South Florida Sun-Sentinel (Sunday)

For healthy eating, research suggests ordering new items on restaurant menus

- By Dennis Thompson HealthDay News

Are you attempting to eat healthier? Try ordering a recently added menu item at your favorite chain restaurant, instead of a long-time favorite. Newer dishes served by large restaurant chains tend to contain fewer calories now that menus must list the calorie content of all items.

New research finds that menu items introduced after calorie labeling went into effect in 2018 contained about 25% fewer calories on average compared to dishes introduced before labeling.

“The nationwide rollout of these calorie labels appeared to prompt restaurant­s to introduce lower-calorie items to their menus,” said lead scientist Anna Grummon, a research fellow in nutrition at the Harvard T.H. Chan School of Public Health.

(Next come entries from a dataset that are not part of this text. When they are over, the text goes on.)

Compound  Space group  System  Method  Remark  Result
tetragonal Rh4Fe  I4/mmm  -  HSE  not the ground state  largest on-site spin moment 3.601 Bohr magnetons
thortveitite-type calcium pyroarsenate  -  -  MACE-MPA-0+D3(BJ) (machine-learned potential)  -  V/N 14.6 A^3/atom
triclinic AuRh2Mg8  P-1  v(Mg)× center (next to 1 Au, 6 Mg and 3 Rh), 33-atom supercell  GGA-PBEsol  -  average DOS within approximately ±0.4 eV of the Fermi level 0.395 states/eV per atom
cubic LuLiRb2Cl6  Fm-3m  v(Lu)× center, 40-atom supercell  AM05  -  M_tot per cell 0.999 Bohr magnetons; largest on-site spin moment 0.181 Bohr magnetons
orthorhombic MnZrGe  Pnma  -  PBEsol+DMFT  -  highest long-lived on-site d-electron moment in the paramagnetic (PM) phase 2.121 Bohr magnetons; maximum instantaneous local moment of a d shell 2.754 Bohr magnetons
hexagonal cesium cobalt trichloride  P63/mmc  Fe(Co) center, sublattice concentration 1/6  GGA-PBEsol  -  average DOS within approximately ±0.4 eV of the Fermi level 0.650 states/eV per atom; spin polarization around the Fermi energy -86.75 %; M_tot per cell 19 Bohr magnetons; largest on-site spin moment 3.611 Bohr magnetons
rhombohedral AuPd3Mg4  R-3m  -  GGA-PBEsol  -  average DOS within approximately ±0.4 eV of the Fermi level 0.354 states/eV per atom
Sr7H12Br2  P-6  neutral Br vacancy (15-fold site), 63-atom cell  GGA-PBEsol  -  M_tot per cell 1 Bohr magnetons; largest on-site spin moment 0.015 Bohr magnetons
TaRuB  Pmma  Hf substituting for Ta (11-fold site), 1 in 12  PET-OMat-S (machine-learned potential)  -  energy of substitution -0.66 eV
LaYSeS  R3m  (11-20) surface, 4.0 Å film  GGA-PBEsol  -  calculated band gap 0.00 eV
ScFe4Si2  P42/mnm  (001) surface, 3.7 Å film  r²SCAN  doubtful: it includes the strain energy of another functional's geometry  surface energy per unit area 2.09 J/m^2
Pt5In  P-62m  Co substituting for Pt (next to 3 In and 9 Pt), 3.33% Co  r²SCAN  -  a 4.854 Å; c lattice constant 4.678 Å; average nearest-neighbor distance at the 12-coordinate dopant site 2.778 Å; ΔV/V (per-atom volumes) -0.414 %
tetragonal ZnAuYLa  P4mm  -  GGA-PBEsol  -  enthalpy of formation -0.56 eV per atom
rhombohedral CoIr  R3m  Ru(Co) center (site 4 of 4), 6.25% Ru-doped  r²SCAN  not the ground state  a 2.653 Å; c lattice constant 50.75 Å; average nearest-neighbor distance at the 12-coordinate dopant site 2.652 Å; ΔV/V (per-atom volumes) 0.335 %
hexagonal AlPtCa  P-62m  -  GGA-PBEsol  -  lowest zone-centre optic mode frequency (negative when imaginary) 74.76 cm-1
monoclinic ordered Ca3Sn0.25Si0.75O  Pm  -  GGA-PBEsol  -  calculated band gap 0.00 eV
hexagonal Rh3Y2Si  P63/mmc  -  optB86b-vdW  -  average DOS within approximately ±0.4 eV of the Fermi level 0.522 states/eV per atom
hexagonal CaC6  P63/mmc  v(C)× center, Ca-rich limit, 42-atom supercell  SCAN+rVV10  doubtful: it includes the strain energy of another functional's geometry  E_form 3.77 eV
monoclinic CoRb2I4  P21/m  v(Rb)× center (11-fold site), 28-atom supercell, elemental reference states  r²SCAN  -  E_form 4.13 eV
A15 AlV3  -  Ir(Al) center, sublattice concentration 1/8  r²SCAN  doubtful  M_tot per cell 8.477 Bohr magnetons
SnIn2Rh2  -  (10-10) slab, film thickness ~8 Å, plane indexed on the ordered lattice, Al replacing the outermost In atoms  GGA-PBEsol  -  average nearest-neighbour interatomic distance 2.507 Å; thickness between the outermost atoms 5.961 Å; distance from a substituted site to the nearest host atom in the film 2.421 Å
Pd5Ni2  I4/mmm  -  MEAM (force field)  -  G_VRH 58.17 GPa; E_Hill 158.4 GPa; elastic stiffness constant C11 295.7 GPa; elastic stiffness constant C12 123.8 GPa; elastic stiffness constant C13 164.6 GPa; elastic stiffness constant C33 223.8 GPa
orthorhombic Hg3SnSe4  Pmn21  -  r²SCAN+D3(BJ)+SOC  doubtful: it includes the strain energy of another functional's geometry  enthalpy of formation -0.20 eV per atom
tetragonal GaMnGe(001) surface  I4/mmm  11.5 Å thin film  HSE12s  -  electron work function 4.66 eV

A provision of the U.S. Affordable Care Act requires that restaurant chains with 20 or more U.S. locations must post the calorie content of prepared foods on menus.

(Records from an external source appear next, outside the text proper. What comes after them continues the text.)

[PBEsol] BiCu, substitutional Ge on the Bi site (11-fold site) in a sheet, 1 in every 16 substituted: D(E) averaged from about 0.4 eV below to about 0.4 eV above E_F = 0.338 states/eV per atom
[r2SCAN+SOC] ordered In₀.₂₅Ga₀.₅Al₀.₂₅As in Amm2, orthorhombic, neutral Ga on the As site (next to 2 Ga and 2 In), 64-atom simulation cell, with respect to the elemental phases (remark: doubtful: it includes the strain energy of another functional's geometry): formation energy = 2.16 eV
[HSE06] Ca₂O₂Cl₃(010) surface in C2/m, monoclinic, 10.0 Å thin film: vacuum work function = 6.22 eV
[TASK] AuGeP₂ in I4̄2d, tetragonal: D(E) averaged from about 0.2 eV below to about 0.2 eV above E_F = 0.470 states/eV per atom
[OFR2] ScTe₃ in P2₁/m, monoclinic (remark: doubtful): D(E) averaged from about 0.4 eV below to about 0.4 eV above E_F = 0.265 states/eV per atom
[r2SCAN] BiGaTe₂(101̄0) surface in R3̄m, rhombohedral, 7.6 Å thin film: VBM depth below vacuum = 4.75 eV
[PET-MAD-S 1.6 (machine-learned potential)] Ca2AgAuAs2 in P-6m2 (remark: without LO-TO splitting): highest phonon wavenumber at q = 0 (without LO–TO splitting) = 223 1/cm
[HLE17] Hf₂Be₁₇ in R3̄m, rhombohedral, substitutional Ti on the Hf site, 1 in every 4 substituted: D(E) averaged from about 0.4 eV below to about 0.4 eV above E_F = 0.177 states/eV per atom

Prior research has found that people eating out have cut their calories slightly — 4% to 6% on average — in response to the new labeling, according to the paper.

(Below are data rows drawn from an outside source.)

DFT results

1. CaTe2O5 (P21/c): r2SCAN, corrected for spin-orbit coupling formation energy -1.7 eV/atom
2. melilite-type Ca2O7Si2Zn: revPBE+D3 static dielectric constant 11 [experiment: static permittivity 11 (polycrystal, microwave measurement)]
3. Mn2O4Si (Pnma, orthorhombic): optB86b-vdW bulk modulus 123 GPa [experiment: bulk modulus 128 GPa (olivine, single crystal, 298 K, adiabatic)]
4. BNaO2 (R-3c, rhombohedral): BLYP formation energy -2.4 eV/atom [experiment: formation enthalpy -977 kJ/mol (298 K)]
5. monazite-type CrO4Sr: BLYP volume 15 Å³/atom [experiment: volume 14.26 Å³/atom (diffraction)]
6. CrK2O4 (Pnma, orthorhombic): revPBE (remark: it relaxed far from the starting structure) volume 20 Å³/atom [experiment: volume 16.84 Å³/atom (diffraction)]
7. modified-fluorite O2Ru: DFT (LDA) isotropic shear modulus 171 GPa, isotropic Young's modulus 438 GPa, isotropic Poisson's ratio 0.285, elastic constant C11 539 GPa, elastic constant C12 239 GPa, elastic constant C13 239 GPa
8. C2Ca (I4/mmm, tetragonal): OFR2 computed band gap 1.3 eV
9. Ag6Mo10O33 (P-1, triclinic): DFT-PBEsol (remark: it relaxed far from the starting structure; of the electrons alone, at long wavelengths) refractive index 2.37, birefringence 0.409
10. B2 CoZr (Pm-3m, cubic): LAK spin moment of Zr 0.36 μB, spin moment of Co 1.74 μB
11. GaS9SbTb4 (Aea2, orthorhombic): BLYP lattice constant a 13.823 Å, lattice constant b 14.320 Å, lattice constant c 14.633 Å [experiment: a = 13.53, b = 13.85, c = 14.05 Å (293 K, diffraction, on the paper's own axes)]
12. α-MoO3 (Pnma, orthorhombic): PBE+D3 (remark: D3 may have made this false; the highest of several in any direction) LO phonon at Γ 1032 cm⁻¹
13. LuAg2 (I4/mmm): OFR2 lattice constant a 3.606 Å, lattice constant c 9.035 Å [experiment: a = 3.628, c = 9.113 Å (MoSi2 type)]
14. Ag2BaS4Sn (I222, orthorhombic), single point on the r2SCAN geometry: r2SCANh computed least direct gap 1.90 eV
15. α-CNb2 (Pnma, orthorhombic): revTPSS lattice constant a 10.915 Å, lattice constant b 3.080 Å, lattice constant c 4.966 Å
16. Br9Rb3Sb2 (P-3m1, trigonal), structure from r2SCAN with the rVV10 vdW correction: HSE06 with spin-orbit coupling computed least direct gap 2.22 eV [experiment: optical gap 2.48 eV (at an unstated temperature)]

But it hasn’t been clear how the industry responded to the requiremen­t, in terms of shaking up their menus and offering lower-calorie options.

For this study, Grummon and her colleagues analyzed the calories of more than 35,300 menu items sold at 59 large chain restaurant­s — including Chipotle, Burger King, IHOP, Dunkin Donuts and KFC — in the U.S. between 2012 and 2019.

The researcher­s found that restaurant­s didn’t change their formula for existing items in the face of calorie labeling. Dishes on the menu beforehand had the same calorie content going forward, according to the study recently published in JAMA Network Open. But new dishes offered after labeling went into effect tended to contain an average 113 fewer calories, or about 25% less, than the calories of foods introduced before the requiremen­t, the researcher­s reported.

“That suggests the labeling law is potentiall­y leading to consumers having more lower-calorie options,” Grummon said.